The Publisher, Orient Energy Review Magazine, Mrs Nneka Ezeemo reiterated the fact that Africa is a market with quite a lot of potential that has yet to be fully tapped, she noted that the continent must pay attention to. According to her, “The conference discussion touched on some of these issues like environment, society and governance-driven investment, which has a way of promoting the development of the host communities and improve the reputation of the Operators. That is an important takeaway!

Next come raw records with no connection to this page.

1. Sr2SnTe3 (Immm): r²SCAN calculated direct gap E_g,dir 1.454 eV
2. AlInAu2S2Se2 (P1, triclinic): r²SCAN+SOC calculated direct gap E_g,dir 2.180 eV
3. Sr2Ca2Cd2P2BiSb (Cm, monoclinic): optB88-vdW calculated direct gap E_g,dir 0.334 eV
4. Rb2GeCl2Br4 (C2/m, monoclinic): HSE06 calculated direct gap E_g,dir 2.041 eV
5. Rb2SnH6 (P-3m1), on the lattice of K2SnH6: HSE06 calculated direct gap E_g,dir 2.406 eV
6. CuLiP2 (C2/m, monoclinic): sX-LDA calculated direct gap E_g,dir 1.816 eV
7. magnesium selenide (P42/mnm, tetragonal), +1.6% biaxial strain parallel to (100), zero out-of-plane strain: M06 calculated direct gap E_g,dir 4.238 eV; vs observed: unstrained MgSe (zinc blende, F-43m): band gap 4.05 eV (300 K)
8. thallous hexafluorophosphate (R-3m, rhombohedral): HSE06 calculated direct gap E_g,dir 7.414 eV
9. GaHg2CuSe4 (I-42m, tetragonal): HSE06 calculated direct gap E_g,dir 0.533 eV, hole effective mass (harmonic mean over directions) 0.133 m0
10. SrB2SiS6 (P1), on the lattice of BaB2SiS6: evGW0@r²SCAN calculated direct gap E_g,dir 4.623 eV
11. GaIn2P2Sb (I-4m2, tetragonal), at p = 0.5 GPa: HSE06 calculated direct gap E_g,dir 0.824 eV
12. InZn2KSe4 (I222, orthorhombic): PBEsol calculated direct gap E_g,dir 1.444 eV
13. hexagonal gallium monotelluride (P63/mmc, hexagonal), +2.4% uniaxial strain parallel to [1-100]: r²SCAN calculated direct gap E_g,dir 0.939 eV; vs observed: GaTe (P63/mmc): smallest direct gap 1.45 eV (film, optical transmission)
14. Mg3ZnSn2O8 (R-3m): DD-r²SCANH+SOC calculated direct gap E_g,dir 4.369 eV
15. phenacite-type trigermanium tetranitride, under biaxial strain of -2% in the (10-10) plane: M05-2X calculated direct gap E_g,dir 7.284 eV
16. Al3PAsSb (Cm, monoclinic): HSE06 calculated direct gap E_g,dir 1.487 eV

Formula	Case	Functional	Remark	Result
C absorbed interstitially just under the (10-10) surface of Ru	C coverage of 1.4 atoms/nm², most favorable site 2.15 to 4.3 Å beneath the surface	rev-vdW-DF2	this method missed its lab check on pure metals	absorption energy (μ_C = E(CH4) − 2 E(H2), gas-phase references, exothermic negative) 2.72 eV; E_rel with respect to C_ads 1.27 eV
the reaction SiCl* → Cl* + Si* on Ni/Si-terminated NiSi(010) (axes b < a < c)	-	RPBE//rev-vdW-DF2	the saddle is mainly another motion than the bond's breaking	activation energy (Ea) relative to the adsorbed reactant state 0.63 eV
aqueous conversion of [Fe(C2H7NO)(H2O)5]³⁺ (octahedral, sextet, ligand bound by 1 alcohol O, protonated at amine N) to [Fe(C2H8NO)(OH)(H2O)4]³⁺ (octahedral, sextet, ligand bound by 1 alcohol OH, protonated at amine N and coordinated alcohol O)	balanced by liquid water; ligand, in any protonation state: ethanolamine	LC-ωPBE-D3(BJ)/SMD//B3LYP-D4 with no outer waters	not checked against measurements	standard ΔG at 25 °C 2.9 kJ/mol
amorphous SiO2 with 4.1 OH per nm²	etch step (*O)3SiF + HF(g) → (*O)2SiF2 + *OH (HF breaking the Si-O back bond), at a site where one Si atom starts bonded to F at 1.58, O at 1.60, O at 1.61, O at 1.63 Å, 1.45 nm² cell	RPBE//r2SCAN+rVV10	not checked against measurements; one patch of a glass that a learned potential made; one site of one small amorphous model; the reference surface relaxed to a lower form; the surface is metastable, as it has a lower form	ΔE_ads before reaction (negative if bound) -0.11 eV; ΔE from the separated reactants to the product -1.24 eV
aqueous conversion of [RuOF3(OH)(H2O)] (distorted octahedral, singlet) to [RuOF3(OH)(H2O)] (octahedral, triplet)	-	ωB97M-V/SMD//B3LYP-D4 with no outer waters	not checked against measurements	standard ΔG at 25 °C 19.9 kJ/mol
a-InGaZnO (In:Ga:Zn = 2:2:1)	O atom (bonded to 1 In, 1 Ga and 1 Zn at 1.86 to 2.11 Å), quenched structure 2, no defects	r²SCAN	such values missed their lab check; a learned potential made the glass	¹⁷O NMR quadrupolar coupling parameter C_Q 4.80 MHz; asymmetry parameter η of the electric field gradient tensor 0.32
gaseous GaCl2(NMe2)	name: dichloro(dimethylamido)gallium	ωB97M-V//ωB97X-D3(BJ)	not checked against measurements	adiabatic ionisation energy 8.36 eV; adiabatic electron affinity 1.19 eV; vertical detachment energy (VDE) of the anion 2.36 eV
amorphous HfO2 with 6.7×10¹⁴ OH/cm²	reaction Hf(NEtMe)4 → HfC12H32N4(H)* (in which the surface's O-H bond parts, with what it took from the surface in brackets; Hf(NEtMe)4 = tetrakis(ethylmethylamido)hafnium) at a full inhibitor layer of bis(dimethylamino)dimethylsilane (bound by SiMe2(NMe2)2 + H* → SiC4H12N* + C2H7N; 1.7 per nm²), less one molecule per cell,, 1.19 nm² supercell	HSE06-D3(BJ)//r2SCAN+rVV10	not checked against measurements; a product has no bond to the surface, and might desorb; one patch of a glass that a learned potential made	reaction energy from the separated reactants to the adsorbed products -1.72 eV
a-InGaZnO (In:Ga:Zn = 1:3:2)	O atom (bonded to 3 Ga at 1.84 to 1.89 Å), quenched structure 5, no defects	r²SCAN	such values missed their lab check; a learned potential made the glass	¹⁷O NMR quadrupolar coupling parameter C_Q 5.34 MHz; asymmetry parameter η of the electric field gradient tensor 0.23
polar o-ZrO2 with 6.25% of the cations replaced by Gd and 1.56% of the O sites left vacant as compensation	(111)-oriented film at +1% epitaxial strain, biaxial, one Zr30Gd2O63 special quasirandom structure, uniform switching through the Pbcm phase, oxygen ions passing through the cation planes	LDA	not checked against measurements	ferroelectric switching barrier 154.2 meV per formula unit; end-point energy difference of the switching path (final minus initial) at fixed dopant arrangement 7.5 meV per formula unit; Psp (half the switching charge along c) 69.3 μC cm⁻²
Si (Fd-3m) with Bi on 3.12% of the Si sites (1.5×10²¹ cm⁻³)	periodic array of neutral dopants, at the undoped r2SCAN lattice, no spin-orbit coupling	TASK on r2SCAN geometries	not checked against measurements	height of the Fermi level above the conduction band bottom 0.429 eV
a vacancy of W in amorphous W39Si23N38	mean over sites	r²SCAN	not checked against measurements; a learned potential made the glass; sites were chosen for an easy hop of the host's atom	E_vac^f (reference: elemental bulk W) 1.14 eV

Simulation summary

Ni4GeSi in Pmn21, +2% uniaxial strain along [010], other dimensions held
functional: DFT (PBEsol)
nearest-neighbor distance averaged over all atoms: 2.332 Å
shortest center-to-vertex distance in the Ge coordination polyhedron: 2.326 Å
longest Ge–X distance (X = first-shell neighbor): 2.769 Å

Mg3Zn4O7 in R3m, R3m order with 29% unlike pairs
functional: LAK
calculated band gap Eg: 1.96 eV

Cd4S3Se in Pmm2
functional: MACE-MPA-0 (machine-learned potential)
volume: 27.2 Å³/atom

CrBr3, sheet
functional: HSEsol
valence band maximum below the vacuum level: 7.53 eV

matlockite (PbFCl)
functional: DFT-LDA
volume: 18.9 Å³/atom
experimental value: volume 20.40 Å³/atom (diffraction)

ScGa3N4 in P-6m2, at 6 GPa
functional: DFT (PBE)
ΔV/V0: -3.472 %

InGa2AlP4 in #8
functional: DFT (PBEsol)
P-site bond length averaged over the 4 nearest neighbours: 2.407 Å

Cs2AgInCl6 double perovskite in Fm-3m
functional: r²SCAN+D3(BJ)+SOC
heat of formation: -1.74 eV atom⁻¹

AuCu3Sn4 in P2/m
functional: MACE-MPA-0 (machine-learned potential)
heat of formation: -0.06 eV atom⁻¹

Li3BaGaTe4 in #215
functional: DFT (PBEsol)
remark: doubtful
hole effective mass (harmonic mean over directions): 0.904 mₑ

InSbSTe2 in #160
functional: PBEsol+D3(BJ)
calculated band gap Eg: 0.00 eV

zinc-blende CdSe in F-43m
functional: r²SCAN+rVV10
bulk modulus B0: 54 GPa
experimental value: CdSe (wurtzite, P63mc): bulk modulus 53 GPa

1T-TaSe2
functional: PET-MAD-S 1.6 (machine-learned potential)
remark: doubtful: it includes the strain energy of another functional's geometry
heat of formation: -0.89 eV atom⁻¹

Se in #152
functional: PBE+D3(BJ)
volume: 24.4 Å³/atom
experimental value: volume 26.10 Å³/atom (diffraction)

CdCl2-type NiCl2 in R-3m, -3% biaxial strain in the (0001) plane
functional: r²SCAN+rVV10
hole effective mass (harmonic mean over directions): 1.081 mₑ
largest atomic spin magnetic moment: 1.547 μB
ΔE vs. the undeformed cell: 16.28 meV/atom
average in-plane stress (tensile positive): -4.393 GPa
experimental value: unstrained NiCl2 (R-3m): ordered moment 2.11 μB (for Ni)

Ge2SbGaTe5 in #156
functional: rev-vdW-DF2
cell parameter a: 4.200 Å
c-axis length: 16.73 Å
ρ: 6.335 g/cm^3
nearest-neighbor distance averaged over all atoms: 2.929 Å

Speaking on the role of Orient Energy Review Magazine as a Local Continent voice in Nigeria and Africa, she said, “We found out that the issue of development in Africa is something a well crafted local content policy can address.” Stating that while doubt and uncertainty greeted the introduction of the local content policy in the Nigerian oil and gas industry in 2010 when the government of Nigeria signed her NOGICD Act into law, Orient Energy Review magazine – an energy publication took up the responsibility to follow up on the Act implementation. According to the publisher, “As at the time, we started publishing in 2012, there was a lot of uncertainties and doubt on the effectiveness of this policy in Nigeria oil and gas industry. It was a big issue and so, we decided that we are going to lend our voice to local content policy implementation in Africa, particularly to Nigeria where we publish from. Since then till now, we have remained consistent on the journey. And as far as the local content policy is concerned, I can say a lot of progress is being made not just in Nigeria, but across Africa.
“So, being on this journey opens us up to keep reviewing the challenges as well as the successes. Actually, there are a lot of positive things to talk about in the local content policy implementation and achievements in Nigeria and other parts of Africa,” Ezeemo said.